Rhetoric With a Reason

It’s a sad decline for a legislative body that was once considered one that demonstrated the kind of public leadership that could lead to balanced decision-making although they featured occasional bombastic comments by Vasco Smith.

Mr. Smith could be a firebrand, but it was always rhetoric with a reason. He could deliver an indictment of the white-dominated county legislative body with a wink. Once, after increasing his decibel level to a volume level more in keeping with a revival tent, he turned in his chair, winking at reporters and said: “I bet that gets things moving.”

As he once explained it, if the civil rights movement had taught him anything, it was that often the rhetoric had to be overblown. “If I want to move these folks to the middle, that means I have to move way over there so that when they compromise with me, they end up where I wanted them in the first place,” he said.  More to the point, he positioned himself to be in the middle of the negotiations on the issues that mattered most to him.

It’s lesson lost on Ms. Brooks.  Her outbursts never appear to be in pursuit of a wily political agenda and seem more akin to an out-of-control five-year-old than a seasoned politician.  We admit that even Job would have lost his patience on a legislative body populated with several members intent on constantly proving their Tea Party bona fides (we’ve written our criticisms of them often in the past), but it’s one thing to lob her comments at other elected officials, but it’s altogether something else for her to have attacked 20-year-old Pablo Pereyra whose only crime was to express his heartfelt opinion at the public meeting of public officials.

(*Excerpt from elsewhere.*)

First-principles data

HSE06 ΔSCF on r2SCAN+rVV10 geometries gives a surface Zr atom (bonded to 8 O; 4.6 Å below the adsorbate-free surface's top heavy atom; one of 2 alike) beside reacted F2 (split into 2 × F (on Zr)) on bare monoclinic-phase ZrO2 (-111) substrate (coverage = 0.75/nm2) (remark: its lab check passed, but had no case like this; its calibration, in a metal, may not carry over; other products may be lower; less sure for a transition metal in a compound) a binding energy Eb of the zirconium 3d5/2 level with respect to the vacuum level of the surface without adsorbates (calibrated to one measured line) of 186.67 eV.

Minority of the Minorities

Mr. Pereyra was not even at the commissioners’ meeting in relation to the $1.7 million roofing contract that set off Ms. Brooks, but in light of her comments, he attempted to provide her with insight into the Hispanic experience in Memphis.  He said: “I know what it’s like to be a minority.  I grew up in Memphis.  I can tell you being a Hispanic in Memphis is definitely a minority of the minorities.  Am I any less American?  Am I any less a minority?  I challenge you to think clearly of the message that you are sending.”

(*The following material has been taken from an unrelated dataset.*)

Simulation summary

With HSE06, we obtain for Au3VSe4 (space group No. 215) (-0.75% equibiaxial strain in (110)) an atomic volume of 27.5 Å³/atom. Calculations on pyrochlore-type La2Zr2O7 with r²SCAN yield an atomic volume of 14.4 Å³/atom. As measured, it has a volume of 14.26 Å³/atom (diffraction). With vdW-DF2, we obtain for InS (space group No. 58) (-1.2% equibiaxial strain in (100)) an atomic volume of 28.1 Å³/atom. Experiment gives unstrained InS (Pnnm) a volume of 23.29 Å³/atom (diffraction). Calculations on Cr3Si (space group No. 223) (-3.6% equibiaxial strain in (001)) with SOGGA yield an atomic volume of 10.5 Å³/atom. Measurements on unstrained Cr3Si (Pm-3n) find a volume of 11.81 Å³/atom (diffraction).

Mr. Pereyra was then upbraided by Ms. Brooks in remarks that walked uncomfortably close to being anti-Hispanic.  She said: “You asked to come here.  You asked to come here.  We did not and when we got here, our condition was so egregious, so barbaric.  Don’t ever let that come out of your mouth again because – you know what – that hurts your case.  Don’t compare the two.  They’re not comparable.”

It’s unfortunate that Commissioner Brooks was unwilling to display enough intellectual curiosity and empathy to engage in a meaningful conversation about the Hispanic experience in Memphis.  We suspect that Commissioner Brooks is unfamiliar with the data for Memphis which show that Hispanics have the highest poverty rates here and often are forced to deal with exploitative employers.  While minorities are victims of structural bias and institutional racism, Ms. Brooks is so invested in her own victimhood that she is unable to help victims of the system who rely on her for her leadership.

In the past, we have defended Ms. Brooks’ constitutional right to refuse to recite the Pledge of Allegiance or to stand for the Star-Spangled Banner, but we find no defense for her behavior at Monday’s board of commissioners meeting.

Failing the Test

In his response for Latino Memphis, executive director Mauricio Calvo affirmed his well-deserved reputation for diplomacy and equanimity.  He said: “While we hope her comments were made in a genuine effort to promote the interest of the African-American community, divisive comments that pit one demographic against another are unproductive and fundamentally undermine the goals which she sought to accomplish.  We should not engage in behavior that results in fighting over scraps from the table.”

So far, Commissioner Brooks has made no moves toward an apology, and based on her past behavior, we’re not holding our breaths.

That said, we had been weighing our vote for Juvenile Court Clerk, and we were giving her serious consideration.  But the qualities of a court clerk should be similar to a judge’s.

The test for both is a commitment to equal treatment, fair play, temperament, and professionalism.   It’s a test that Ms. Brooks has now failed.